Darkness, demons and deception are some aspects of the night explored in these stories from a variety of cultures and settings. They are linked by the idea of the “Outcast Hours” of the night, when all limits are off, when every type of emotion, including fear, hate and loathing can spring forth. Needless to say, spirits move and all sorts of creatures emerge, but most of the stories relate to far more basic sources of evil – the human kind. With twenty four stories in this book there is so much to choose from, as the various stories end on all sorts of notes, such as hope, grief, fear and acceptance. Some are not easy to read, while others flow smoothly with a definite beginning, middle and end. Some are straightforward short stories, whereas others seem to be like a slice of a bigger tale. I was grateful to be sent a copy of this novel to read and review.
Without going through every story, there are various highlights. There is a story set in Karachi, where there is an unusual emergency service which is much in demand. A hitman goes around determined to find his item that he has been given to deliver. There is an amazing view from the top of a hill, but it is insufficient to divert someone from his conversation and purposes. There is a tale of Egyptian mummies. The night usually brings sleep, but a rather specialist babysitter finds that sleep is not straightforward for some. Some tales depend on modern technology, while others hark back to age old themes. There are probably as many styles of writing as there are stories. My favourite relates to myrrh as symbolically carried at the Nativity, how it is obtained and how the special gifts of a girl can make such a difference when it is released. I like it because it speaks to the nature of hope amid fear and violence. China Mieville has contributed several “Ministories” of about a page in length that run throughout the book to great effect. Sally Partridge contributes a tale of a man who appreciates the night as he can be comfortable in his own world, and he feels the need to safeguard it.

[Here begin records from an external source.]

{"formula": "thermal ALD of CoSi on Co/Si-terminated CoSi(100) from Co(Me-amd)2, then SiH4, then H2", "case": "doses: 10 Pa for 2 s then 100 Pa for 10 s then 100 Pa for 10 s, with 5 s purges, Me-amd: N,N'-dimethylacetamidinate", "xc": "a mean-field microkinetic model on r²SCAN+rVV10//rev-vdW-DF2 (worse than guessing on published processes)", "remark": "this model missed its lab check; growth from the precursor alone may be false; the precursor already loosens a ligand as it lands; the model has no sink for the precursor's carbon, so any that stays limits growth; the precursor may be bound too weakly, as this method favours another spin; the slab's lower magnetic state isn't used; unlimited, CVD-like growth from an endless supply of gas, off the film's composition, with solid C favoured", "net areal density of Co atoms added per cycle at 300 °C [atoms/nm²]": 310, "net areal density of Si atoms added per cycle at 300 °C [atoms/nm²]": 620, "net areal density of Co atoms added per cycle at 400 °C [atoms/nm²]": 5100, "net areal density of Si atoms added per cycle at 400 °C [atoms/nm²]": 10000}
{"formula": "thermal ALD of CoSi2 on Si-terminated CoSi2(111) from Co(EtCp)2, then SiH4", "case": "doses: 10 Pa for 2 s then 100 Pa for 10 s, with 5 s purges", "xc": "a mean-field microkinetic model on RPBE//rev-vdW-DF2 (worse than guessing on published processes)", "remark": "this model missed its lab check; growth from the precursor alone may be false; the model has no sink for the precursor's carbon, so any that stays limits growth; no growth of CoSi2; that may be false, as this functional puts deposition too far uphill; not yet steady", "net areal density of Co atoms added per cycle at 100 °C [atoms/nm²]": 0.00, "net areal density of Si atoms added per cycle at 100 °C [atoms/nm²]": 0.00}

CaAgAsO₄ (space group #63) | DD-r²SCANH with spin-orbit coupling | E_g^dir − E_g (DD-r2SCANH): 0.91 eV
KGeAs (space group #186) | DD-r²SCANH with spin-orbit coupling | E_g^dir − E_g (DD-r2SCANH): 0.05 eV
cesium magnesium hydride (Cs₂MgH₄) (space group #139) | DD-r²SCANH with spin-orbit coupling | E_g^dir − E_g (DD-r2SCANH): 0.17 eV
Sr3O2(O2) (space group Cm) | DD-r²SCANH with spin-orbit coupling | E_g^dir − E_g (DD-r2SCANH): 0.03 eV
sodium lithium gallium telluride (NaLiGa₂Te₄) (space group #5) | DD-r²SCANH with spin-orbit coupling | E_g^dir − E_g (DD-r2SCANH): 0.00 eV
Rb₂BiS₂F (space group #164) | DD-r²SCANH with spin-orbit coupling | E_g^dir − E_g (DD-r2SCANH): 0.59 eV
barium strontium tantalum oxide (Ba₃SrTa₂O₉) (space group #176) | DD-r²SCANH with spin-orbit coupling | E_g^dir − E_g (DD-r2SCANH): 0.04 eV
NaAlSe2 (space group Pna21) | DD-r²SCANH with spin-orbit coupling | E_g^dir − E_g (DD-r2SCANH): 0.00 eV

Calculations on monoclinic MoNb2Si3Ge3 (space group C2) with r2SCAN+SOC yield a mean atomic volume of 15.0 Å3/atom.
With DFT (r2SCAN), we obtain for cubic Cs2KRuC6N6 (space group Fm-3m) a mean atomic volume of 25.7 Å3/atom.
Measurements on HgS (F-43m) find a volume of 25.05 Å³/atom (diffraction). With MACE-MPA-0 (machine-learned potential), we obtain for HgS (space group P3m1) a mean atomic volume of 27.1 Å3/atom.
Calculations on Ta2P (space group Pnma) with OFR2 yield a mean atomic volume of 15.6 Å3/atom.
Calculations on trigonal BaRhO6I (space group P312) (15 GPa) with DFT (PBEsol) (remark: doubtful: two programs disagree under PBEsol) yield a mean atomic volume of 13.7 Å3/atom.
Calculations on tetragonal intermetallic CuIn5 (space group P4/mmm) (biaxially strained by -3% in the (100) plane) with DFT (PBEsol) yield a mean atomic volume of 22.1 Å3/atom.
With DFT (PBEsol), we obtain for trigonal intermetallic TiAgAl3 (space group P3m1) (5 GPa) a mean atomic volume of 17.0 Å3/atom.
With BLYP, we obtain for tetragonal intermetallic Rh4CuAl5 (space group P4/mmm) (biaxially strained by +2.4% in the (001) plane) a mean atomic volume of 14.4 Å3/atom.
Calculations on Pb4Cu4TeSSe4 (space group P-1) (+1.2% biaxial strain in the (100) plane) with vdW-DF3-opt2 yield a mean atomic volume of 23.2 Å3/atom.
Calculations on monoclinic calcium magnesium germanide Ca3Mg2Ge4 (space group C2/m) with SevenNet-0 (machine-learned potential) yield a mean atomic volume of 23.7 Å3/atom.
Calculations on tetragonal intermetallic RuRh8 (space group I4/mmm) (biaxially strained by -1% in the (001) plane) with DFT (PBEsol) yield a mean atomic volume of 13.3 Å3/atom.
With DFT (r2SCAN), we obtain for monoclinic Cd3Zn3S2Se4 (space group Pm) (biaxially strained by +1.6% in the (001) plane) a mean atomic volume of 25.0 Å3/atom.
With PET-OMat-S (machine-learned potential), we obtain for tetragonal intermetallic PtNi2Cu2Al5 (space group P4mm) a mean atomic volume of 13.0 Å3/atom.
Calculations on tetragonal intermetallic Au4Ag4Cd (space group I4/mmm) with DFT (PBEsol) yield a mean atomic volume of 17.1 Å3/atom.
With DFT (r2SCAN), we obtain for tetragonal intermetallic Mn4Ni5 (space group I4/mmm) (remark: not the ground state; doubtful) a mean atomic volume of 10.4 Å3/atom.
Calculations on tetragonal francium sodium lithium selenide Fr2NaLiSe2 (space group P-4m2) with PET-MAD-S 1.6 (machine-learned potential) yield a mean atomic volume of 32.7 Å3/atom.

Computed values

Within rVV10, a chromium dopant on a tantalum site (CrTa) in HfZrTaS6 [P3m1] (1 out of 4) is found to have a N(E) within ~0.4 eV of E_F of 0.262 states/eV per atom, a spin polarisation of the electronic states near the Fermi level of 0.89 % and a largest on-site spin moment of 2.746 μB. Within DFT-PBEsol, W5Al2C3 [R-3m] (remark: doubtful: the cell's symmetry or starting geometry may have kept it from a lower structure) is found to have a N(E) within ~0.4 eV of E_F of 0.636 states/eV per atom. ZrV4W [F-43m] was studied in DFT-r2SCAN, where its N(E) within ~0.4 eV of E_F equals 1.301 states/eV per atom. A neutral selenium-on-arsenic antisite (SeAs) (site 2 of 2) in Y8As4PSe3 [R-3m] (supercell size: 32 atoms) was studied in optPBE-vdW, where its N(E) within ~0.4 eV of E_F equals 0.327 states/eV per atom. VNi2Zn [P4/mmm] was studied in AM05, where its N(E) within ~0.4 eV of E_F equals 0.721 states/eV per atom. ZrPdAs [P31m] was studied in rVV10 (remark: doubtful: the average over energy may be far from the value at the Fermi level itself, and can even change the other way), where its N(E) within ~0.4 eV of E_F equals 0.595 states/eV per atom. MoRu2Ni2 [I4mm] was studied in r2SCAN-L, where its N(E) within ~0.4 eV of E_F equals 1.259 states/eV per atom. Within r2SCAN+SOC, an iridium dopant on a zinc site (IrZn) in Ti2ZnN MAX phase (1 out of 8) is found to have a N(E) within ~0.4 eV of E_F of 0.527 states/eV per atom. TiPt2CuAl2 [P2/m] was studied in DFT-HSE06, where its N(E) within ~0.4 eV of E_F equals 0.311 states/eV per atom. A tantalum dopant on a calcium site (TaCa) in SrCaRh2Ge2 [P4mm] (1 out of 4) was studied in DFT-HSE06, where its N(E) within ~0.4 eV of E_F equals 0.374 states/eV per atom. A platinum dopant on a silicon site (PtSi) in alpha-FeSi2 (doped with 6.25% platinum) was studied in WC, where its N(E) within ~0.4 eV of E_F equals 0.396 states/eV per atom. Within DFT-PBEsol, La4BiSb2Te [P-1] is found to have a N(E) within ~0.4 eV of E_F of 0.345 states/eV per atom.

Overall, the hours of night give opportunities for people to behave differently, to forget inhibitions and to reveal their true selves. Violence can be concealed and real feelings allowed to emerge. Many of these are short and therefore need to establish characters, setting and plot quickly, and some succeed better than others. Others are freer in style without having to establish so much. As with any collection of stories written by different audience, even when all follow a strong theme, some stories will appeal more than others, some will disappoint while others work well. This is a powerful and strongly written book which offers great variety of tones and colours, and I recommend it to fans of contemporary writing.
This is my second post of the day – something of a record, so apologies for throwing reviews at you so fast . As I have said before – so many books!